Stochastic Interpolants in Hilbert Spaces
James Boran Yu, RuiKang OuYang, Julien Horwood, José Miguel Hernández-Lobato
TL;DR
This work addresses the gap in bridging arbitrary functional distributions by formulating Stochastic Interpolants directly in infinite-dimensional Hilbert spaces. It introduces a time-changed Conditional Bridge SDE that enables conditional generation between coupled function-valued distributions, and proves existence and strong uniqueness of solutions under $H_C$-Lipschitz conditions with two data-assumption regimes. A Wasserstein-$\mathcal{W}_2$ error bound ties learning accuracy of the velocity and denoiser to distributional closeness, while a regularising time change stabilises training and sampling. Empirically, the method achieves competitive or state-of-the-art results on PDE-based forward and inverse problems, highlighting the practical impact for scientific discovery in function spaces. The framework rigorously addresses measure-theoretic and well-posedness challenges unique to infinite dimensions and offers a principled pathway for functional generative modeling.
Abstract
Although diffusion models have successfully extended to function-valued data, stochastic interpolants -- which offer a flexible way to bridge arbitrary distributions -- remain limited to finite-dimensional settings.
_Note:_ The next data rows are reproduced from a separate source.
DFT-PBEsol gives a neutral N interstitial in Y3Sc3IrTe2 in P31m (27-atom cell, from the pure elements) an E_form of -2.61 eV. r2SCAN+D3(BJ)-ATM gives a neutral Ag vacancy (V_Ag) (site 6 of 6) in Sn3CuAg11Sb in No. 25 (32-atom supercell, elemental reference states) an E_form of 0.50 eV.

Simulation summary

formula	symmetry	system	method	remark	result
CuH₄BiO₄	P2/m	-	MACE-MPA-0 (machine-learned potential)	doubtful: it includes the strain energy of another functional's geometry	formation energy -0.96 eV/atom
ordered Ge₁.₅Si₁.₅N₄	P-6	biaxially strained by -1% in the (0001) plane	HSE06@PBE	-	theoretical band gap 4.89 eV
GaAl2P3	P3m1	-	DFT (PBE)	-	formation energy -0.56 eV/atom
BaMnInF₇	C2/c	-	r2SCAN meta-GGA	-	magnetic moment 0.50 μB/atom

This work bridges this gap by establishing a rigorous framework for stochastic interpolants in infinite-dimensional Hilbert spaces. We provide comprehensive theoretical foundations, including proofs of well-posedness and explicit error bounds. We demonstrate the effectiveness of the proposed framework for conditional generation, focusing particularly on complex PDE-based benchmarks. By enabling generative bridges between arbitrary functional distributions, our approach achieves state-of-the-art results, offering a powerful, general-purpose tool for scientific discovery.